Saving intermediate datasets to disk is a good way to break large data analysis tasks into manageable, repeatable steps.

Aggregating Data

Overview

Teaching: 20 min
Exercises: 15 min

Questions

How to I aggregate data over various dimensions?

Objectives

Lean how to apply aggregating functions across multidimensional DataArrays which, in other languages, would require looping.

The Oceanic Niño Index ONI is used by the Climate Prediction Center to monitor and predict El Niño and La Niña. It is defined as the 3-month running mean of SST anomalies in the Niño3.4 region. We will use aggregation methods from xarray to calculate this index.

First Steps

Create a new notebook and save it as Agg_Mask_Interp.ipynb

Import the standard set of packages we use:

import xarray as xr
import numpy as np
import cartopy.crs as ccrs
import matplotlib.pyplot as plt

Change the next cell from code to markdown and add a title for this episode:

## Aggregation

Read in the dataset we wrote in the last notebook.

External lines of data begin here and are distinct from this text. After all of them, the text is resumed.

DFT results

Formula; Symmetry; Functional; Enthalpy of formation [eV per atom]
BaSWO6; P3; r2SCAN; -2.24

1. amorphous SiO2 between TaN(001) electrodes with 4.0 more O per nm², Si atom (bonded to 4 O at 1.61 to 1.65 Å; 5.5 Å into the amorphous SiO2 from the electrode's outer plane) in a stack: r²SCAN ΔSCF (remark: atoms' shifts narrowly missed their lab check; one small model of the interface; the oxide's binding energies are probably too high) Si 2p core-electron binding energy (CEBE) from the Fermi level, with one-line calibration to experiment 103.82 eV
2. hydroxylated m-HfO₂(-111), OH_t = 2.3 nm⁻² and OH_br = 2.3 nm⁻² (t = terminal, br = bridging), reaction O-Hf(NEtMe)3* + H2O → O-Hf(NEtMe)2(OH)* + HNEtMe (co-reactant's ligand exchange; following O-H* + Hf(NEtMe)4 → O-Hf(NEtMe)3* + HNEtMe; the grafted Hf is bonded to two O of the surface), 1.31 nm² surface cell: transition-state theory on ωB97M-V//r²SCAN+rVV10 (remark: r2SCAN+rVV10 missed its lab check on barriers; a higher saddle may lie on the way; the barrier may be largely the molecule's release from another site) log10(rate/s⁻¹) per free site from the gas at 1 Torr, 300 °C 1.7, log10(rate/s⁻¹) per free site from the gas at 1 Torr, 400 °C 1.7, base-10 logarithm of the rate constant (s⁻¹) at 100 °C, with the adsorbed state as the initial state -3.8, base-10 logarithm of the rate constant (s⁻¹) at 200 °C, with the adsorbed state as the initial state -0.3, base-10 logarithm of the rate constant (s⁻¹) at 300 °C, with the adsorbed state as the initial state 2.0, base-10 logarithm of the rate constant (s⁻¹) at 400 °C, with the adsorbed state as the initial state 3.6
3. Si-terminated hexagonal MoSi₂(10-11) covered with atomic fluorine, surface cell area 1.07 nm²: rev-vdW-DF2 (remark: not checked against measurements; the surface itself rearranges; lies above a mixture of thinner and denser layers in rev-vdW-DF2) mean energy of formation per adsorbate from F₂(g) at 5.6 per nm² -3.94 eV
4. 2H-S₂W, Sn atom occupying a W lattice site: r²SCAN+rVV10 QTAIM charge of the Sn atom with the defect in the -1 charge state 1.63 e, QTAIM charge of the Sn atom with the defect in the -2 charge state 1.66 e
5. silicon in place of carbon close to where SiO₂ meets the polar surfaces of the 4H polytype of SiC, interface 1: SiO₂ on Si-face 4H-SiC(0001), depth in SiC: 6.4 Å, nearest neighbors of site: 4 Si: HSE06 (remark: one site in one model; one charge is only metastable; this method missed its lab check) thermodynamic charge-state transition energy (+2/+1) measured from the valence band top of 4H-SiC -0.26 eV, +2/+1 charge-transition level with respect to the 4H-SiC CBM, positive below it 3.39 eV, Et − Ev (+2/+1), a-SiO₂ 1.82 eV, depth of the (+2/+1) defect level below the conduction band edge of amorphous SiO₂ 5.65 eV
6. H-covered Si(001)-2×1, strained by +1.5% in its plane, reaction Ge2H6(g) + H* → GeH3* + GeH4(g) (exchange with a surface group; the molecule's Ge atom gives one of its own H atoms to the leaving group, and takes the surface's) at a surface Si atom, 2.44 nm² cell: transition-state theory on RPBE//r²SCAN+rVV10 (remark: not checked against measurements) log10(rate/s⁻¹) per free site from the gas at 1 Torr, 400 °C -9.0, log10(rate/s⁻¹) per free site from the gas at 1 Torr, 600 °C -6.1, log10(rate/s⁻¹) per free site from the gas at 1 Torr, 800 °C -4.3, log10(rate/s⁻¹) per free site from the gas at 1 Torr, 1000 °C -3.0
7. CH₃CH₂CH₃ adspecies on the Si termination of CoSi₂(111): rev-vdW-DF2 (remark: this method missed its lab check) adsorbate binding energy (negative = attractive) -0.29 eV, formation energy (reference species: CH₄(g), H₂(g)) 1.04 eV
8. nitrogen-on-oxygen substitutional defect in amorphous indium-gallium-zinc oxide (In:Ga:Zn molar ratio of 1:1:2), fourfold oxygen site, bonds of 1.93, 2.01 and 2.11 Å to Zn and 2.08 Å to In before defect formation: r2SCAN (remark: a learned potential made the glass; not checked against measurements, and a related check on crystals missed; a single hole may be bound too weakly; one site in one model) (0/+) thermodynamic transition level below the conduction band edge 0.57 eV, (−/0) thermodynamic transition level below the conduction band edge 0.31 eV, (0/+) thermodynamic transition level above the valence band edge 0.80 eV, (−/0) thermodynamic transition level above the valence band edge 1.06 eV
9. InGaZnO₄ in the amorphous state, Zn atom (bonded to 3 O; to 4 O without the defect; 1.76 Å from the defect) at an O vacancy (charge 0; the missing O was bonded to 1 In and 3 Zn; nearest metals Zn at 1.6 Å, Zn at 1.8 Å, In at 1.9 Å, Zn at 2.5 Å and Ga at 3.3 Å): r2SCAN (remark: not checked against measurements; a learned potential made the glass; with the core hole its sign may differ) initial-state chemical shift of the Zn 1s binding energy from its mean in the defect-free film 0.58 eV, Zn 1s binding energy shift without final-state effects, relative to the same atom in the absence of the defect 0.63 eV
10. gaseous ScCl3(OMe2)⁺, doublet, cation of: trichloro(dimethyl ether)scandium: ωB97X-D3(BJ) center-to-ligand d_min(Sc–Cl) 2.227 angstrom, longest center-to-ligand Sc–Cl distance 2.379 angstrom, distance between Sc and O 2.059 angstrom, minimum Cl-Sc-Cl angle 67 °, largest ∠Cl–Sc–Cl 125 °, narrowest Cl–Sc–O angle 111 °
11. bare W(110), reaction Ru(PhEt)(Et-chd) → C16H21Ru* + H* (by C-H scission; Ru(PhEt)(Et-chd) = (1-ethyl-1,4-cyclohexadiene)(ethylbenzene)ruthenium), 1.13 nm² cell: optB88-vdW//r²SCAN+rVV10 (remark: not checked against measurements) reaction energy with the products still adsorbed, referenced to the separated reactants -5.02 eV
12. Mo(110), with half a layer of O in threefold hollows (2×1), surface Mo atom (bonded to O and 10 Mo, and to F of the adsorbate; 1.1 Å below the adsorbate-free surface's top heavy atom; one of 3 alike) beside intact adsorbed hexafluorobutadiene, coverage 0.89 per nm²: PBEsol ΔSCF on r²SCAN+rVV10 geometries (remark: its lab check passed, but had no case like this; a bond of the surface opens) Mo 3d5/2 core-level binding energy (CLBE, Fermi-level reference, aligned to one measured peak) 228.11 eV, ΔEB(Mo 3d5/2) relative to the substrate line 0.21 eV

Calculated properties

Calculations on a Zn atom (bonded to 4 O; 2.88 Å from the defect) at an O vacancy holding one H (charge +1; as H on metal; the missing O was bonded to 2 In, 1 Ga and 1 Zn; nearest metals Ga at 1.6 Å, Zn at 2.0 Å, In at 2.2 Å, In at 2.6 Å and Zn at 3.3 Å) in amorphous InGaZnO4 (cooled at 3 K/ps) with HSE06 on r²SCAN geometries (remark: such values missed their lab check; a learned potential made the glass) yield a ⁶⁷Zn NQCC (C_Q) of 17.0 MHz.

Crystal	Case	Method	Remark	Energy of the parent bulk crystal relative to the bulk monoclinic (P21/c) phase [meV per cation]
slab model of the orthorhombic Pca21 HfO2 (101) surface (free-standing, 8 cation layers)	polar axis [001], (1×2) surface cell of 73 Å² with 3 × (OH⁻ adsorbed on the P+ surface, H⁺ on the P− surface)	LDA on r²SCAN+rVV10 geometries	not checked against measurements	48.6
a free-standing (011) film of 5 cation layers cut from non-polar orthorhombic (Pbcn) Hf0.5Zr0.5O2	indexed on a 4.9 × 5.7 × 5.2 Å cell, Hf and Zr in alternate planes, bare	r²SCAN+rVV10	not checked against measurements	131.9
slab model of the orthorhombic Pca21 ZrO2 (001) surface (free-standing, 4 cation layers)	polar axis ∥ c, bare, relaxed in-plane cell, as-cut areas, +/− faces defined by as-cut P	LDA on r²SCAN+rVV10 geometries	not checked against measurements	40.1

file='/scratch/[your_userid]/nino34_1982-2019.oisstv2.nc'
ds=xr.open_dataset(file)
ds

Take the mean over a lat-lon region

ds_nino34_index=ds.mean(dim=['lat','lon'])
ds_nino34_index

Our data now has only a time dimension. Make a plot.

plt.plot(ds_nino34_index['time'],ds_nino34_index['sst'])

Take the weighted mean over a lat-lon region

When performing a spatial average of data on a lat-lon grid we need to take into account the fact that the area of each grid cell is not the same because lines of longitude converge as they approach the poles. This convergence leads to a decrease in delta x (east-west distance in m) following the cosin of latitude, and therefore grid cell area (delta x * delta y). One must therefore perform an area weighted average = sum(var * weights) / sum(weights) where the weights are proportional to the area of each grid cell i.e. the cosin of latitude

Xarray has some build in funtionality to assist in calculating this weighted area average. First you will need to create a “weights” array proportional to cosine of latitude, this is the area-weighting factor for data on a regular lat-lon grid.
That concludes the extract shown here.